● EXERCISE PROMPT
Please copy the material under this line exactly, keeping every line.

---- SUPPLIED INFORMATION

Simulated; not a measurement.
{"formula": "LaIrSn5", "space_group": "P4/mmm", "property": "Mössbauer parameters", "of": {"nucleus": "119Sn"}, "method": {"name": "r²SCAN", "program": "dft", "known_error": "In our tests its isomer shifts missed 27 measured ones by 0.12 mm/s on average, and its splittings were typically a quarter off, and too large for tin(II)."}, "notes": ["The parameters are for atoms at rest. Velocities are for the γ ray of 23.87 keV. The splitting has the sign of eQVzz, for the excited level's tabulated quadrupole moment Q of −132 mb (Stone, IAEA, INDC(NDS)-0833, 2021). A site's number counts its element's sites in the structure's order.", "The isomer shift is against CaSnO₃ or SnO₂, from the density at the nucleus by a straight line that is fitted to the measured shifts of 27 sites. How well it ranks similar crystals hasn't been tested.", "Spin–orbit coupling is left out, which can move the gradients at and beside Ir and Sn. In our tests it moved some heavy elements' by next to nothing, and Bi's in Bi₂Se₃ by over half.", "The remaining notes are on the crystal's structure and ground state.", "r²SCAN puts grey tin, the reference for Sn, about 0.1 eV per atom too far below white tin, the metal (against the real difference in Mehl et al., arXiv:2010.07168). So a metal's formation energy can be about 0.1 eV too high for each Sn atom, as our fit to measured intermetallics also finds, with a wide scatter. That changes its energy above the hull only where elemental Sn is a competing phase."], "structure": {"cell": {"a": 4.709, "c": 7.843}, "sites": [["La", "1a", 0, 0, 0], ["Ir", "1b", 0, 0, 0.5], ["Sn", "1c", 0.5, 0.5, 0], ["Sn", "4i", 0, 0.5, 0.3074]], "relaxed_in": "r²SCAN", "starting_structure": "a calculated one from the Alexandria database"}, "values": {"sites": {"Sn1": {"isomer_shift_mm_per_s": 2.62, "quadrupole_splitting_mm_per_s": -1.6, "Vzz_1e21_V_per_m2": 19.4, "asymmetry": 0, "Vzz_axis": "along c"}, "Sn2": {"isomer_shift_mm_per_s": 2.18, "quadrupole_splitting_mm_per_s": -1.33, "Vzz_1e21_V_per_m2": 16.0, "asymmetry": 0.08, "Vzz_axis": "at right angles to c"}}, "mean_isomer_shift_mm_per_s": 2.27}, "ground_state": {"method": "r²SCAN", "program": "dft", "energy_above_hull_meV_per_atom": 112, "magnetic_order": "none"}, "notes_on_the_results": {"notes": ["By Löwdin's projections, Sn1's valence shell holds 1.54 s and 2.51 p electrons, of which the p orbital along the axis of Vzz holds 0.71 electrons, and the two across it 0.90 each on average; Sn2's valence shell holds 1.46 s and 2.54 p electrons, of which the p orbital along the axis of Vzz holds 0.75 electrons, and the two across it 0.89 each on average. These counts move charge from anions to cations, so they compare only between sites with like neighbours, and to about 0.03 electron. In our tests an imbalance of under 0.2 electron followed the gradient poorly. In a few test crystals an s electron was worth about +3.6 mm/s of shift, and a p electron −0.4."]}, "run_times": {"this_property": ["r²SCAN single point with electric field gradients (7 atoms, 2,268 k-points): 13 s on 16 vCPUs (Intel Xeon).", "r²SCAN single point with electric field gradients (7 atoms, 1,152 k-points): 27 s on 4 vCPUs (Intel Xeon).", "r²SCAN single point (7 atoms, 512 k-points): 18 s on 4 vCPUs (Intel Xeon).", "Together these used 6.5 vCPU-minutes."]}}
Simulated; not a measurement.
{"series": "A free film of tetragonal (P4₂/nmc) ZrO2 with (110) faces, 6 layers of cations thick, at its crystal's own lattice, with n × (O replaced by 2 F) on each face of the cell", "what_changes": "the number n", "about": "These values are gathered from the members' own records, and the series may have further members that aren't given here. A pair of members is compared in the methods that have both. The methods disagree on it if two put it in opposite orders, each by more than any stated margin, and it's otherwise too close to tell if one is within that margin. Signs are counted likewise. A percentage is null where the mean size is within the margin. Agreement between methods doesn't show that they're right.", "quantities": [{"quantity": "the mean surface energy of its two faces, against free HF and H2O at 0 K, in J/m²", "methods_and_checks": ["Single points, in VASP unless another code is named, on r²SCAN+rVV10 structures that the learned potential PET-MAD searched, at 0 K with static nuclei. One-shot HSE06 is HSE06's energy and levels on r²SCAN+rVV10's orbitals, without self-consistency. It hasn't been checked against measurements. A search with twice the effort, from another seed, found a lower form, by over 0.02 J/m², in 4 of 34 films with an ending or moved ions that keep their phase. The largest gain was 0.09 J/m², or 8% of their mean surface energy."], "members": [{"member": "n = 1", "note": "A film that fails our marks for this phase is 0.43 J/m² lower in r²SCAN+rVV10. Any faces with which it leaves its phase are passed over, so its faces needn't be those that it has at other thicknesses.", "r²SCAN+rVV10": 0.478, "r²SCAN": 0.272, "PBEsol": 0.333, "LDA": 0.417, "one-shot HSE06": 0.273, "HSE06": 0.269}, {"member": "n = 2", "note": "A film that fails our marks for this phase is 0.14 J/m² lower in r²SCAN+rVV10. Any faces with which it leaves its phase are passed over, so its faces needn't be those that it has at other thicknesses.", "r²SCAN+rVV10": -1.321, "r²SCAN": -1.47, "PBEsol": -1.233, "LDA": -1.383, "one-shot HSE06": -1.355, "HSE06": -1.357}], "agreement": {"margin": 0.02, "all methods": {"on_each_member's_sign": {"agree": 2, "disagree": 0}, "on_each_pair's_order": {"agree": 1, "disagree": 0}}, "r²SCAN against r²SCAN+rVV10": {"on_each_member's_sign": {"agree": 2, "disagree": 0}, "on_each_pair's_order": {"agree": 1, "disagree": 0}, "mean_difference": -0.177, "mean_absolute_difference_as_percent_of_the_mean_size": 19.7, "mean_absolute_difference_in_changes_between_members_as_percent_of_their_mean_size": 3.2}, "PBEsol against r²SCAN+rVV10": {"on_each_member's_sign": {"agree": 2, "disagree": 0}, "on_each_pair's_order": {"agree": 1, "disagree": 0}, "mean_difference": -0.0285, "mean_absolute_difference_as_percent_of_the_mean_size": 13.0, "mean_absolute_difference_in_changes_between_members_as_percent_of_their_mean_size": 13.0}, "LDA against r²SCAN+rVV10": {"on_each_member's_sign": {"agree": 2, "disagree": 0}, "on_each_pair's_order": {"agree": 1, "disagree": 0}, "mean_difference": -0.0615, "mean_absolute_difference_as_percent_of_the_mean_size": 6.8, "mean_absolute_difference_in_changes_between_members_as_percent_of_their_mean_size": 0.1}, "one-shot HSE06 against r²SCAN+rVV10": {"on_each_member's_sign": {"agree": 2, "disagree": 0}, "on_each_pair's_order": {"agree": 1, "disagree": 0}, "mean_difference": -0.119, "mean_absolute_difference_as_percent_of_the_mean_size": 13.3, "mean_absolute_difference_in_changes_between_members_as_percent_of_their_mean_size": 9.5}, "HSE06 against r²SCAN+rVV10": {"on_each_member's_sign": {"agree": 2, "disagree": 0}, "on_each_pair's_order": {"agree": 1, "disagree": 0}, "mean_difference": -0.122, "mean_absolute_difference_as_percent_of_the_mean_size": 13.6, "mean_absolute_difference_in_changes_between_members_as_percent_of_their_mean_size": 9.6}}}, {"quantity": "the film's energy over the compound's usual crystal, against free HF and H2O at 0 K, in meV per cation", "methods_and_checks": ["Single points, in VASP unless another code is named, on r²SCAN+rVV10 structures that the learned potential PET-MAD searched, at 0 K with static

--------

● RESULT BELOW
Simulated; not a measurement.
{"formula": "LaIrSn5", "space_group": "P4/mmm", "property": "Mössbauer parameters", "of": {"nucleus": "119Sn"}, "method": {"name": "r²SCAN", "program": "dft", "known_error": "In our tests its isomer shifts missed 27 measured ones by 0.12 mm/s on average, and its splittings were typically a quarter off, and too large for tin(II)."}, "notes": ["The parameters are for atoms at rest. Velocities are for the γ ray of 23.87 keV. The splitting has the sign of eQVzz, for the excited level's tabulated quadrupole moment Q of −132 mb (Stone, IAEA, INDC(NDS)-0833, 2021). A site's number counts its element's sites in the structure's order.", "The isomer shift is against CaSnO₃ or SnO₂, from the density at the nucleus by a straight line that is fitted to the measured shifts of 27 sites. How well it ranks similar crystals hasn't been tested.", "Spin–orbit coupling is left out, which can move the gradients at and beside Ir and Sn. In our tests it moved some heavy elements' by next to nothing, and Bi's in Bi₂Se₃ by over half.", "The remaining notes are on the crystal's structure and ground state.", "r²SCAN puts grey tin, the reference for Sn, about 0.1 eV per atom too far below white tin, the metal (against the real difference in Mehl et al., arXiv:2010.07168). So a metal's formation energy can be about 0.1 eV too high for each Sn atom, as our fit to measured intermetallics also finds, with a wide scatter. That changes its energy above the hull only where elemental Sn is a competing phase."], "structure": {"cell": {"a": 4.709, "c": 7.843}, "sites": [["La", "1a", 0, 0, 0], ["Ir", "1b", 0, 0, 0.5], ["Sn", "1c", 0.5, 0.5, 0], ["Sn", "4i", 0, 0.5, 0.3074]], "relaxed_in": "r²SCAN", "starting_structure": "a calculated one from the Alexandria database"}, "values": {"sites": {"Sn1": {"isomer_shift_mm_per_s": 2.62, "quadrupole_splitting_mm_per_s": -1.6, "Vzz_1e21_V_per_m2": 19.4, "asymmetry": 0, "Vzz_axis": "along c"}, "Sn2": {"isomer_shift_mm_per_s": 2.18, "quadrupole_splitting_mm_per_s": -1.33, "Vzz_1e21_V_per_m2": 16.0, "asymmetry": 0.08, "Vzz_axis": "at right angles to c"}}, "mean_isomer_shift_mm_per_s": 2.27}, "ground_state": {"method": "r²SCAN", "program": "dft", "energy_above_hull_meV_per_atom": 112, "magnetic_order": "none"}, "notes_on_the_results": {"notes": ["By Löwdin's projections, Sn1's valence shell holds 1.54 s and 2.51 p electrons, of which the p orbital along the axis of Vzz holds 0.71 electrons, and the two across it 0.90 each on average; Sn2's valence shell holds 1.46 s and 2.54 p electrons, of which the p orbital along the axis of Vzz holds 0.75 electrons, and the two across it 0.89 each on average. These counts move charge from anions to cations, so they compare only between sites with like neighbours, and to about 0.03 electron. In our tests an imbalance of under 0.2 electron followed the gradient poorly. In a few test crystals an s electron was worth about +3.6 mm/s of shift, and a p electron −0.4."]}, "run_times": {"this_property": ["r²SCAN single point with electric field gradients (7 atoms, 2,268 k-points): 13 s on 16 vCPUs (Intel Xeon).", "r²SCAN single point with electric field gradients (7 atoms, 1,152 k-points): 27 s on 4 vCPUs (Intel Xeon).", "r²SCAN single point (7 atoms, 512 k-points): 18 s on 4 vCPUs (Intel Xeon).", "Together these used 6.5 vCPU-minutes."]}}
Simulated; not a measurement.
{"series": "A free film of tetragonal (P4₂/nmc) ZrO2 with (110) faces, 6 layers of cations thick, at its crystal's own lattice, with n × (O replaced by 2 F) on each face of the cell", "what_changes": "the number n", "about": "These values are gathered from the members' own records, and the series may have further members that aren't given here. A pair of members is compared in the methods that have both. The methods disagree on it if two put it in opposite orders, each by more than any stated margin, and it's otherwise too close to tell if one is within that margin. Signs are counted likewise. A percentage is null where the mean size is within the margin. Agreement between methods doesn't show that they're right.", "quantities": [{"quantity": "the mean surface energy of its two faces, against free HF and H2O at 0 K, in J/m²", "methods_and_checks": ["Single points, in VASP unless another code is named, on r²SCAN+rVV10 structures that the learned potential PET-MAD searched, at 0 K with static nuclei. One-shot HSE06 is HSE06's energy and levels on r²SCAN+rVV10's orbitals, without self-consistency. It hasn't been checked against measurements. A search with twice the effort, from another seed, found a lower form, by over 0.02 J/m², in 4 of 34 films with an ending or moved ions that keep their phase. The largest gain was 0.09 J/m², or 8% of their mean surface energy."], "members": [{"member": "n = 1", "note": "A film that fails our marks for this phase is 0.43 J/m² lower in r²SCAN+rVV10. Any faces with which it leaves its phase are passed over, so its faces needn't be those that it has at other thicknesses.", "r²SCAN+rVV10": 0.478, "r²SCAN": 0.272, "PBEsol": 0.333, "LDA": 0.417, "one-shot HSE06": 0.273, "HSE06": 0.269}, {"member": "n = 2", "note": "A film that fails our marks for this phase is 0.14 J/m² lower in r²SCAN+rVV10. Any faces with which it leaves its phase are passed over, so its faces needn't be those that it has at other thicknesses.", "r²SCAN+rVV10": -1.321, "r²SCAN": -1.47, "PBEsol": -1.233, "LDA": -1.383, "one-shot HSE06": -1.355, "HSE06": -1.357}], "agreement": {"margin": 0.02, "all methods": {"on_each_member's_sign": {"agree": 2, "disagree": 0}, "on_each_pair's_order": {"agree": 1, "disagree": 0}}, "r²SCAN against r²SCAN+rVV10": {"on_each_member's_sign": {"agree": 2, "disagree": 0}, "on_each_pair's_order": {"agree": 1, "disagree": 0}, "mean_difference": -0.177, "mean_absolute_difference_as_percent_of_the_mean_size": 19.7, "mean_absolute_difference_in_changes_between_members_as_percent_of_their_mean_size": 3.2}, "PBEsol against r²SCAN+rVV10": {"on_each_member's_sign": {"agree": 2, "disagree": 0}, "on_each_pair's_order": {"agree": 1, "disagree": 0}, "mean_difference": -0.0285, "mean_absolute_difference_as_percent_of_the_mean_size": 13.0, "mean_absolute_difference_in_changes_between_members_as_percent_of_their_mean_size": 13.0}, "LDA against r²SCAN+rVV10": {"on_each_member's_sign": {"agree": 2, "disagree": 0}, "on_each_pair's_order": {"agree": 1, "disagree": 0}, "mean_difference": -0.0615, "mean_absolute_difference_as_percent_of_the_mean_size": 6.8, "mean_absolute_difference_in_changes_between_members_as_percent_of_their_mean_size": 0.1}, "one-shot HSE06 against r²SCAN+rVV10": {"on_each_member's_sign": {"agree": 2, "disagree": 0}, "on_each_pair's_order": {"agree": 1, "disagree": 0}, "mean_difference": -0.119, "mean_absolute_difference_as_percent_of_the_mean_size": 13.3, "mean_absolute_difference_in_changes_between_members_as_percent_of_their_mean_size": 9.5}, "HSE06 against r²SCAN+rVV10": {"on_each_member's_sign": {"agree": 2, "disagree": 0}, "on_each_pair's_order": {"agree": 1, "disagree": 0}, "mean_difference": -0.122, "mean_absolute_difference_as_percent_of_the_mean_size": 13.6, "mean_absolute_difference_in_changes_between_members_as_percent_of_their_mean_size": 9.6}}}, {"quantity": "the film's energy over the compound's usual crystal, against free HF and H2O at 0 K, in meV per cation", "methods_and_checks": ["Single points, in VASP unless another code is named, on r²SCAN+rVV10 structures that the learned potential PET-MAD searched, at 0 K with static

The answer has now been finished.